About this task
Write out each line of the material again, word for word.

[[ Dataset excerpt open ]]

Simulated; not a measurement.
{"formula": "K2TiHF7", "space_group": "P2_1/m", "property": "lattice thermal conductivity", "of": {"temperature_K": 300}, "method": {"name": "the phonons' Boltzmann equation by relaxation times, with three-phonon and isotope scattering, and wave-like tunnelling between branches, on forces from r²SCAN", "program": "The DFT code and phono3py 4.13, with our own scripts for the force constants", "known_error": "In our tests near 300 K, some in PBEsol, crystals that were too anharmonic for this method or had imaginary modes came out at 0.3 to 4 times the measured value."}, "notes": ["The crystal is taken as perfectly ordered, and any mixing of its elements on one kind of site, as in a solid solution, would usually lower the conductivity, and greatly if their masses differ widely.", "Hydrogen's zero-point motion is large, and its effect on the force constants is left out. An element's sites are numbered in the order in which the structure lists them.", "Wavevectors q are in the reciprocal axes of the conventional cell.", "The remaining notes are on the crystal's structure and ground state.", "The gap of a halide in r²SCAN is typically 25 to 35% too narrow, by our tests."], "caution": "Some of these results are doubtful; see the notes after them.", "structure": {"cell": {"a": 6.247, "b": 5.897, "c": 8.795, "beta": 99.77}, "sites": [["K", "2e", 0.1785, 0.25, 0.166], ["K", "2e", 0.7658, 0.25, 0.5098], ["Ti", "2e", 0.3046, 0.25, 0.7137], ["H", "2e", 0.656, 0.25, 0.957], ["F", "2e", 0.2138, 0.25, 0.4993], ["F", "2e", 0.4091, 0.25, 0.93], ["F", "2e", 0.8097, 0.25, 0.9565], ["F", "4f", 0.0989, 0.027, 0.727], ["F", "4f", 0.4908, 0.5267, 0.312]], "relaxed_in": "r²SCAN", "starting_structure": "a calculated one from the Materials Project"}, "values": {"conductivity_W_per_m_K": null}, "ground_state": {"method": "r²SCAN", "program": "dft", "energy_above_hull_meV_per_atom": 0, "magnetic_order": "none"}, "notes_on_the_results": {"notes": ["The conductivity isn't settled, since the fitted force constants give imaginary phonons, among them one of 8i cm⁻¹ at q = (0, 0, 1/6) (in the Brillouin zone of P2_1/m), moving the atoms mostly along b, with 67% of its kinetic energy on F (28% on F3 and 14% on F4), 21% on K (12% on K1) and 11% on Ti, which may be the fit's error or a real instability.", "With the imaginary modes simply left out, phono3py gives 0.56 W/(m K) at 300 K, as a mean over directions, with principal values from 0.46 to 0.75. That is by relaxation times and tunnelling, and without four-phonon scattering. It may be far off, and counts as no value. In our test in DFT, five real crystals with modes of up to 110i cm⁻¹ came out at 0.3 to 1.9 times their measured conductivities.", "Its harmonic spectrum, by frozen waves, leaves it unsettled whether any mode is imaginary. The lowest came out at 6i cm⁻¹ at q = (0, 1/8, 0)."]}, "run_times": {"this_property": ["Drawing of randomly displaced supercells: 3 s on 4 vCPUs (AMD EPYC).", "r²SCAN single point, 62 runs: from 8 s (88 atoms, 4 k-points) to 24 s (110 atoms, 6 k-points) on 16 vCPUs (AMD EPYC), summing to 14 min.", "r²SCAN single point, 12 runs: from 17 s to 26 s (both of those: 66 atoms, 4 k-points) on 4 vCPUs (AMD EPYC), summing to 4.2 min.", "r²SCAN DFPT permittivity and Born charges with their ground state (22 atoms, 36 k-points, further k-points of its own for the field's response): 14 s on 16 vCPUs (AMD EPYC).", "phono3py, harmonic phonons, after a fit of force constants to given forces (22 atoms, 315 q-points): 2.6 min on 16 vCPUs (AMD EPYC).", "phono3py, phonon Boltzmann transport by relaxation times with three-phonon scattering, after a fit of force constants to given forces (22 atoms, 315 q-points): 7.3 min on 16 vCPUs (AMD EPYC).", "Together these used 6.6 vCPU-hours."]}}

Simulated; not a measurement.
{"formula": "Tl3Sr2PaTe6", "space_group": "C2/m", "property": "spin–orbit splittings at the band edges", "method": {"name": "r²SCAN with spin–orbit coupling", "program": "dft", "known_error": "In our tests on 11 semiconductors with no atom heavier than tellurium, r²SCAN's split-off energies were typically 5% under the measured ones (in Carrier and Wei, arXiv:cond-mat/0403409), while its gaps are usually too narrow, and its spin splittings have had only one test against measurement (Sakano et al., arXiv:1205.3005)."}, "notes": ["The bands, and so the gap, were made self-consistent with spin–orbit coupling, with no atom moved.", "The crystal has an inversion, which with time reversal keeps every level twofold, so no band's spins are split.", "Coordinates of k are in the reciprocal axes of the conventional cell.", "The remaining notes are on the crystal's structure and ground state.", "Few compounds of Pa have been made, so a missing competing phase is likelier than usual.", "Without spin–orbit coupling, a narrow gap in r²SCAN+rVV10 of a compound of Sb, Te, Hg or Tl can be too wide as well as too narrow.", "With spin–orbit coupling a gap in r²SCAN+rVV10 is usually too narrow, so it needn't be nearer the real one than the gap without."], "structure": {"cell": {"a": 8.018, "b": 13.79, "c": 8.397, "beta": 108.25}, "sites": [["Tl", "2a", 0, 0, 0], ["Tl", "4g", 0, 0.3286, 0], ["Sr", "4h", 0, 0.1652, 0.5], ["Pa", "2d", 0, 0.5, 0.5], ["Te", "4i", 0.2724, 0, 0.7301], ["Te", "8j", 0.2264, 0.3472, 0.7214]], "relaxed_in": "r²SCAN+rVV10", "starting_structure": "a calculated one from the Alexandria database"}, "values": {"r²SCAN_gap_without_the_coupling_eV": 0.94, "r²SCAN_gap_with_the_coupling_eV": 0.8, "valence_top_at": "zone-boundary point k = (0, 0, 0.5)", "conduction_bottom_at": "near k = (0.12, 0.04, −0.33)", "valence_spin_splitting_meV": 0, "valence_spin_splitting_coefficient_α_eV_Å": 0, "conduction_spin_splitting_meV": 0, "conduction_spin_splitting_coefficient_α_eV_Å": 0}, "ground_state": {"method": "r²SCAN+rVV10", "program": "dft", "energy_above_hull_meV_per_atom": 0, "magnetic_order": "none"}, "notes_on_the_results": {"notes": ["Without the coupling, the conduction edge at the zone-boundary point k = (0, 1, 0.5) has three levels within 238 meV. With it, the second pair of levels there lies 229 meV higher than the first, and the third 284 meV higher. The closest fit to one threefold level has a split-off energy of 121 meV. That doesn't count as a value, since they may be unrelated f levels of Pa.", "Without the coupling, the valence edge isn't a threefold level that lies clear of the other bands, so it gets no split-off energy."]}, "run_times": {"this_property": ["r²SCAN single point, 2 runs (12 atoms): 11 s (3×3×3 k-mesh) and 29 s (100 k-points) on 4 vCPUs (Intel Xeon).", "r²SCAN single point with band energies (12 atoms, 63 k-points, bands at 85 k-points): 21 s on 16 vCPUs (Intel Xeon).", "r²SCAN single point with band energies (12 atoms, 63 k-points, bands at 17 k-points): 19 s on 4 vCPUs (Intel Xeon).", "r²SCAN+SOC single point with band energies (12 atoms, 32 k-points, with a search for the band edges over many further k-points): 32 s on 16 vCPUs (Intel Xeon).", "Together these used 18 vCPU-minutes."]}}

[[ Dataset excerpt closed ]]

Task output
Simulated; not a measurement.
{"formula": "K2TiHF7", "space_group": "P2_1/m", "property": "lattice thermal conductivity", "of": {"temperature_K": 300}, "method": {"name": "the phonons' Boltzmann equation by relaxation times, with three-phonon and isotope scattering, and wave-like tunnelling between branches, on forces from r²SCAN", "program": "The DFT code and phono3py 4.13, with our own scripts for the force constants", "known_error": "In our tests near 300 K, some in PBEsol, crystals that were too anharmonic for this method or had imaginary modes came out at 0.3 to 4 times the measured value."}, "notes": ["The crystal is taken as perfectly ordered, and any mixing of its elements on one kind of site, as in a solid solution, would usually lower the conductivity, and greatly if their masses differ widely.", "Hydrogen's zero-point motion is large, and its effect on the force constants is left out. An element's sites are numbered in the order in which the structure lists them.", "Wavevectors q are in the reciprocal axes of the conventional cell.", "The remaining notes are on the crystal's structure and ground state.", "The gap of a halide in r²SCAN is typically 25 to 35% too narrow, by our tests."], "caution": "Some of these results are doubtful; see the notes after them.", "structure": {"cell": {"a": 6.247, "b": 5.897, "c": 8.795, "beta": 99.77}, "sites": [["K", "2e", 0.1785, 0.25, 0.166], ["K", "2e", 0.7658, 0.25, 0.5098], ["Ti", "2e", 0.3046, 0.25, 0.7137], ["H", "2e", 0.656, 0.25, 0.957], ["F", "2e", 0.2138, 0.25, 0.4993], ["F", "2e", 0.4091, 0.25, 0.93], ["F", "2e", 0.8097, 0.25, 0.9565], ["F", "4f", 0.0989, 0.027, 0.727], ["F", "4f", 0.4908, 0.5267, 0.312]], "relaxed_in": "r²SCAN", "starting_structure": "a calculated one from the Materials Project"}, "values": {"conductivity_W_per_m_K": null}, "ground_state": {"method": "r²SCAN", "program": "dft", "energy_above_hull_meV_per_atom": 0, "magnetic_order": "none"}, "notes_on_the_results": {"notes": ["The conductivity isn't settled, since the fitted force constants give imaginary phonons, among them one of 8i cm⁻¹ at q = (0, 0, 1/6) (in the Brillouin zone of P2_1/m), moving the atoms mostly along b, with 67% of its kinetic energy on F (28% on F3 and 14% on F4), 21% on K (12% on K1) and 11% on Ti, which may be the fit's error or a real instability.", "With the imaginary modes simply left out, phono3py gives 0.56 W/(m K) at 300 K, as a mean over directions, with principal values from 0.46 to 0.75. That is by relaxation times and tunnelling, and without four-phonon scattering. It may be far off, and counts as no value. In our test in DFT, five real crystals with modes of up to 110i cm⁻¹ came out at 0.3 to 1.9 times their measured conductivities.", "Its harmonic spectrum, by frozen waves, leaves it unsettled whether any mode is imaginary. The lowest came out at 6i cm⁻¹ at q = (0, 1/8, 0)."]}, "run_times": {"this_property": ["Drawing of randomly displaced supercells: 3 s on 4 vCPUs (AMD EPYC).", "r²SCAN single point, 62 runs: from 8 s (88 atoms, 4 k-points) to 24 s (110 atoms, 6 k-points) on 16 vCPUs (AMD EPYC), summing to 14 min.", "r²SCAN single point, 12 runs: from 17 s to 26 s (both of those: 66 atoms, 4 k-points) on 4 vCPUs (AMD EPYC), summing to 4.2 min.", "r²SCAN DFPT permittivity and Born charges with their ground state (22 atoms, 36 k-points, further k-points of its own for the field's response): 14 s on 16 vCPUs (AMD EPYC).", "phono3py, harmonic phonons, after a fit of force constants to given forces (22 atoms, 315 q-points): 2.6 min on 16 vCPUs (AMD EPYC).", "phono3py, phonon Boltzmann transport by relaxation times with three-phonon scattering, after a fit of force constants to given forces (22 atoms, 315 q-points): 7.3 min on 16 vCPUs (AMD EPYC).", "Together these used 6.6 vCPU-hours."]}}

Simulated; not a measurement.
{"formula": "Tl3Sr2PaTe6", "space_group": "C2/m", "property": "spin–orbit splittings at the band edges", "method": {"name": "r²SCAN with spin–orbit coupling", "program": "dft", "known_error": "In our tests on 11 semiconductors with no atom heavier than tellurium, r²SCAN's split-off energies were typically 5% under the measured ones (in Carrier and Wei, arXiv:cond-mat/0403409), while its gaps are usually too narrow, and its spin splittings have had only one test against measurement (Sakano et al., arXiv:1205.3005)."}, "notes": ["The bands, and so the gap, were made self-consistent with spin–orbit coupling, with no atom moved.", "The crystal has an inversion, which with time reversal keeps every level twofold, so no band's spins are split.", "Coordinates of k are in the reciprocal axes of the conventional cell.", "The remaining notes are on the crystal's structure and ground state.", "Few compounds of Pa have been made, so a missing competing phase is likelier than usual.", "Without spin–orbit coupling, a narrow gap in r²SCAN+rVV10 of a compound of Sb, Te, Hg or Tl can be too wide as well as too narrow.", "With spin–orbit coupling a gap in r²SCAN+rVV10 is usually too narrow, so it needn't be nearer the real one than the gap without."], "structure": {"cell": {"a": 8.018, "b": 13.79, "c": 8.397, "beta": 108.25}, "sites": [["Tl", "2a", 0, 0, 0], ["Tl", "4g", 0, 0.3286, 0], ["Sr", "4h", 0, 0.1652, 0.5], ["Pa", "2d", 0, 0.5, 0.5], ["Te", "4i", 0.2724, 0, 0.7301], ["Te", "8j", 0.2264, 0.3472, 0.7214]], "relaxed_in": "r²SCAN+rVV10", "starting_structure": "a calculated one from the Alexandria database"}, "values": {"r²SCAN_gap_without_the_coupling_eV": 0.94, "r²SCAN_gap_with_the_coupling_eV": 0.8, "valence_top_at": "zone-boundary point k = (0, 0, 0.5)", "conduction_bottom_at": "near k = (0.12, 0.04, −0.33)", "valence_spin_splitting_meV": 0, "valence_spin_splitting_coefficient_α_eV_Å": 0, "conduction_spin_splitting_meV": 0, "conduction_spin_splitting_coefficient_α_eV_Å": 0}, "ground_state": {"method": "r²SCAN+rVV10", "program": "dft", "energy_above_hull_meV_per_atom": 0, "magnetic_order": "none"}, "notes_on_the_results": {"notes": ["Without the coupling, the conduction edge at the zone-boundary point k = (0, 1, 0.5) has three levels within 238 meV. With it, the second pair of levels there lies 229 meV higher than the first, and the third 284 meV higher. The closest fit to one threefold level has a split-off energy of 121 meV. That doesn't count as a value, since they may be unrelated f levels of Pa.", "Without the coupling, the valence edge isn't a threefold level that lies clear of the other bands, so it gets no split-off energy."]}, "run_times": {"this_property": ["r²SCAN single point, 2 runs (12 atoms): 11 s (3×3×3 k-mesh) and 29 s (100 k-points) on 4 vCPUs (Intel Xeon).", "r²SCAN single point with band energies (12 atoms, 63 k-points, bands at 85 k-points): 21 s on 16 vCPUs (Intel Xeon).", "r²SCAN single point with band energies (12 atoms, 63 k-points, bands at 17 k-points): 19 s on 4 vCPUs (Intel Xeon).", "r²SCAN+SOC single point with band energies (12 atoms, 32 k-points, with a search for the band edges over many further k-points): 32 s on 16 vCPUs (Intel Xeon).", "Together these used 18 vCPU-minutes."]}}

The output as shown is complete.